The government on Monday distanced itself from the proposal by
a new company to pay an estimated US$1.5 billion to buy shares in
Malaysian companies which had been traded on Singapore's
over-the-counter market but have been frozen for seven months.

However, Kuala Lumpur's implicit initial support for the plan
has incensed many Singapore investors unhappy with its terms, and
triggered fresh criticism of the Malaysian government's
involvement with the market.

"Everything about this proposal smells," said an executive
with a Malaysian bank.

Even so, bankers and stockmarket analysts said the plan by
Effective Capital Sdn Bhd could end up being a useful step
towards a resolution of the dispute over the shares, which has
contributed to a souring of Malaysia-Singapore ties.
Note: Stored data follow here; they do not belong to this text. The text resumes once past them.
Computed values

Compound & Symmetry & Theory & Remark & Energy relative to the composition-weighted average of MoPt₂Se₅Te and MoPt₂S₅Te in their Cm forms [meV/atom] \\
\hline
MoPt₂SSe₄Te & P1 & CAM-B3LYP & doubtful: it includes the strain energy of another functional's geometry & 6.636 \\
First-principles data

At the HSE06-D3//r2SCAN+rVV10 level, SiH$_{2}$Cl$_{2}$ adsorbed on GaN(0001) with NH$_{2}$ on 3/4 of the top Ga atoms and NH$_{3}$ on the remaining 1/4 (associative (non-dissociative) adsorption at 0.95 nm⁻²) (remark: not checked against measurements; the slab has an unscreened polarization field) shows an adsorption energy (negative if bound) of -0.43 eV.
At the harmonic transition-state theory on r2SCAN+rVV10//rev-vdW-DF2 level, RuH$_{2}$(PF$_{3}$)$_{4}$(ads) → RuH$_{2}$(PF$_{3}$)$_{3}$(ads) + PF$_{3}$(ads) on RuAl(100) with Al termination (remark: the same calculation in rev-vdW-DF2 missed its lab check on barriers; only an estimate, as no saddle converged) shows a log10 of the forward rate constant in s⁻¹ (200 °C) of 10.2, a log10 of the forward rate constant in s⁻¹ (300 °C) of 10.8, a log10 of the forward rate constant in s⁻¹ (400 °C) of 11.2 and a log10 of the reaction probability per collision from the gas (300 °C) of -1.2.
According to r2SCAN+rVV10//rev-vdW-DF2, solid Y(iPr-guan)3 (molecular solid, space group: P-1, formula units per primitive cell: 2) (remark: the same calculation in rev-vdW-DF2 missed its lab check on differences between like compounds; melting and decomposition are ignored) has a log10 of the vapor pressure in Pa (25 °C) of -8.7, a log10 of the vapor pressure in Pa (150 °C) of -0.7, a log10 of the vapor pressure in Pa (200 °C) of 1.3, a log10 of the vapor pressure in Pa (250 °C) of 2.9 and a sublimation temperature at a vapor pressure of 1 Torr of 497 K.
At the transition-state theory on RPBE//r2SCAN+rVV10 level, the etch step *ReCl4 + *Cl → ReCl5(g) (the Re is an adatom, and takes Cl from the terrace) on Re(0001) with 3.8 Cl per nm² on its terrace (1.05 nm² cell) (remark: not checked against measurements; a higher saddle may lie on the way; the products lie above the transition state) shows a log10 of the rate constant of crossing the barrier in s⁻¹ (25 °C) of 6.4, a log10 of the rate constant of crossing the barrier in s⁻¹ (250 °C) of 9.1 and a log10 of the rate constant of crossing the barrier in s⁻¹ (600 °C) of 10.4.
At the r2SCAN+rVV10//rev-vdW-DF2 level, the reaction Ti(Cp)* → Ti* + (Cp)* on N/Ti-terminated TiN(100) (remark: the same calculation in rev-vdW-DF2 missed its lab check; the saddle has no imaginary mode on a rigid slab) shows an activation barrier from the adsorbed reactant of 2.02 eV.
According to PBEsol ΔSCF on r2SCAN+rVV10 geometries, a Si atom (bonded to 2 N and 2 C) of intact adsorbed SiMe2(NMe2)2 on bare a-InGaZnO$_{4}$ surface (adsorption density 0.86 nm⁻²) (remark: not checked against measurements; one small patch, and a learned potential made the glass) has a core-level Si 2p3/2 binding-energy shift (relative to Si bonded to 2 N and 2 C in gaseous SiMe2(NMe2)2) of 1.86 eV.
At the hybrid DFT (HSE06) level, a silicon dopant on an oxygen site in α-quartz germania (#152) (remark: this charge state isn't settled) shows a distance from the Si atom to its nearest neighbour, O (charge +4) of 1.60 Å, a displacement of the Si atom from the lattice site (charge +4) of 1.61 Å, a distance from the Si atom to its nearest neighbour, O (charge +3) of 1.61 Å, a displacement of the Si atom from the lattice site (charge +3) of 1.55 Å, a distance from the Si atom to its nearest neighbour, O (charge +2) of 1.58 Å and a displacement of the Si atom from the lattice site (charge +2) of 2.35 Å.
According to hybrid DFT (HSE06), oxygen interstitial defect in a-In-Ga-O, In/Ga = 1/5 (at a site where it rests at charge 0 as a peroxide ion, with O bonded to Ga at 1.88 Å, In at 2.13 Å, and O bonded to Ga at 1.86 Å, Fermi level at the conduction band minimum, against ½O2) (remark: a learned potential made the glass; not checked against measurements, and a related check on crystals missed; one site in one model) has a formation energy (charge 0) of 1.02 eV.
At the optB86b-vdW level, an antiparallel SnSe$_{2}$ homobilayer with the stacking sequence AbC CbA (in-plane lattice strained -2% along both axes, site letters run upward, cations lowercase and anions uppercase) (remark: not checked against measurements; sensitive to the choice of valence shells) shows an energy relative to AbC AcB stacking of 93.99 meV per unit cell and an interlayer spacing between the facing atomic planes of 3.784 Å.
According to HSE06 (partly with r2SCAN force constants) + T-matrix and Boltzmann transport, an iron dopant on a silicon site in 3C-silicon carbide (charge state +1, 1 unpaired electron, free-carrier scattering neglected, defect concentration 1 × 10²⁰ cm⁻³) (remark: the same calculation in r2SCAN missed its lab check on dopants that give free carriers; leaves out scattering by the defect's spin or reorientation; may not be converged in the phonon mesh; from a small supercell, whose images affect the defect strongly) has a lattice thermal conductivity at 300 K (with only the defect's mass change) of 337 W/(m K).
At the DD-PBE0 on HSE06 geometries level, a germanium dopant on a silicon site in α-quartz silicon dioxide (charge -1, spin 1/2, about C1 symmetry, nucleus: O with 2 Si at 1.61 Å, 3.43 Å from the atom with the most spin) (remark: a lower, rearranged state exists) shows an isotropic ¹⁷O hyperfine coupling a of -9.50 MHz, an axial ¹⁷O hyperfine coupling b (A∥ = a + 2b) of -0.99 MHz, a quadrupole coupling eQVzz/h of ¹⁷O of -5.58 MHz and a net spin on the atom (in its Voronoi cell) of 0.021 electrons.
At the RPBE on rescaled r2SCAN geometries level, a freestanding 0.23-nm-thick (10-10)-oriented thin film of ruthenium metal (#194) (2 atomic planes, top and bottom Ru-terminated and truncated 0.78 Å above the next plane, [0001] transport at 300 K) (remark: not checked against measurements; the relaxation wasn't fully converged) shows a ballistic conductance per width (Fermi level shifted by -0.2 eV) of 5.62 G₀/nm, a ballistic conductance per width (Fermi level shifted by -0.1 eV) of 5.91 G₀/nm, a ballistic conductance per width (Fermi level shifted by +0.1 eV) of 5.80 G₀/nm and a ballistic conductance per width (Fermi level shifted by +0.2 eV) of 5.09 G₀/nm.
At the DFT (r2SCAN) level, O-site N in amorphous Ga-Zn mixed oxide ([Ga]:[Zn] = 1:2) (O site originally coordinated by four Zn atoms at 1.96, 1.97, 1.99 and 2.00 Å) (remark: a learned potential made the glass; not checked against measurements, and a related check on crystals missed; a single hole may be bound too weakly; one site in one model; the holes would rather be in the valence band) shows a transition level below conduction band (+1/0) of 1.83 eV and a transition level above valence band (+1/0) of -0.14 eV.
At the LAK level, ZrCuSn (#62) (r2SCAN-relaxed structure, b < a < c) shows a ballistic conductance per area (across the (001) plane) of 0.268 ×10¹⁵ S/m², a ballistic conductance per area (across the (100) plane) of 0.424 ×10¹⁵ S/m², a ballistic conductance per area (across the (010) plane) of 0.296 ×10¹⁵ S/m², a ballistic conductance per area (across the (110) plane) of 0.347 ×10¹⁵ S/m², a ballistic conductance per area (across the (101) plane) of 0.396 ×10¹⁵ S/m² and a ballistic conductance per area (across the (011) plane) of 0.293 ×10¹⁵ S/m².
According to RPBE//rev-vdW-DF2, the reaction Co(iPr-dad)2(g) + 2 SiH2I2(g) → CoSi2(s) + 3 CH3CCH(g) + 2 CH3CN(g) + 1/2 C2H4(g) + 2 HCN(g) + 5 H2(g) + 4 HI(g) (iPr-dad: 1,4-diisopropyl-1,4-diazabutadiene) (remark: this method missed its lab check, putting depositions too far uphill) has an electronic reaction energy of 11.07 eV, a reaction free energy with each gas at 1 bar (200 °C) of -0.39 eV, a reaction free energy with each gas at 1 bar (300 °C) of -2.39 eV and a reaction free energy with each gas at 1 bar (400 °C) of -4.39 eV.
According to r2SCAN+rVV10, wurtzite AlN with Sc on 25% of the cation sites ((0001) film at 0% biaxial strain, one quasi-random Al36Sc12N48 cell, lowest unconstrained path found for polarization reversal in 48 formula units) has a volume per cation site (at the transition state) of 22.59 Å³, a c/a ratio (at the transition state) of 1.563 and a calculated band gap (at the transition state) of 3.31 eV.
Computed values

compound & symmetry & case & theory & specific surface energy [J/m2] \\
\hline
MgRh4 & I4/m & (121) surface, ending in MgRh4 over MgRh4 & r2SCAN meta-GGA & 1.84 \\
MgGa2SnAs4 & I-42m & (001) surface, ending in half a plane of Ga over 2 As & r2SCAN+rVV10 & 0.92 \\
Pd2AuBi & Fm-3m & (110) facet, top layer Pd2AuBi, then Pd2AuBi & r2SCAN meta-GGA & 0.80 \\
La4GeAsSe2 & P2/m & (001) facet, top layer half a layer of AsSe, then 2 La & r2SCAN+rVV10 & 1.43 \\
SrLaZn10 & Pmmm & (001) surface, ending in half a plane of SrZn over Zn & r2SCAN meta-GGA & 1.00 \\
Sc2ZrO & Cmmm & (010) facet, top layer Sc, then ZrO & r2SCAN meta-GGA & 1.87 \\
Cu2Si & Immm & (011) facet, top layer Cu, then Si & r2SCAN meta-GGA & 1.29 \\
LaPt5 & P6/mmm & (10-10) facet, top layer half a layer of LaPt, then Pt & r2SCAN meta-GGA & 1.82 \\
CoGeS & P21/c & (010) facet, top layer GeS, then Co & r2SCAN meta-GGA & 1.27 \\
Ga2S3 & Imm2 & (010) facet, top layer GaS, then S & r2SCAN meta-GGA & 0.56 \\
normal spinel Mg2TiO4 & - & (111) facet, top layer half a layer of Mg, then 4 O & r2SCAN meta-GGA & 2.15 \\
Y2NiRu & P4/mmm & (102) surface, ending in Y2NiRu over Y2NiRu & r2SCAN meta-GGA & 1.50 \\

Trading of Malaysian shares on Singapore's Central Limit Order
Book (CLOB) market ended abruptly last September after Kuala
Lumpur imposed capital controls.

The Malaysian government, keen to avoid undermining a six-week
stock market rally, has been seeking a means of unfreezing the
shares without having them dumped on the market.

Effective Capital, controlled by little known businessman
Akbar Khan, pledged not to unload the shares.

The firm, formed in February, received approval from
Malaysia's Foreign Investment Committee and a waiver from the
country's Securities Commission freeing it from takeover
obligations in the event its stake in a company rose above one
third.

Those approvals sent out a signal that the government at least
initially backed Akbar Khan's plan, analysts said.

They said the government appears keen to settle the issue
before Morgan Stanley Capital International (MSCI) decides
whether to reinstate Malaysia in its emerging markets indices.

Malaysia was removed from the indices after it imposed capital
controls. MSCI was expected to review Malaysia's status in mid-
May, analysts said.

Japan, which has agreed to lend Malaysia billions of dollars
to help it recover from its first recession in 13 years, was also
pressing Kuala Lumpur to resolve the issue, analysts said.

Effective Capital's plan won the backing of several leading
Malaysian banks, although one large institution stayed out on the
grounds it had a major presence in Singapore, bankers said.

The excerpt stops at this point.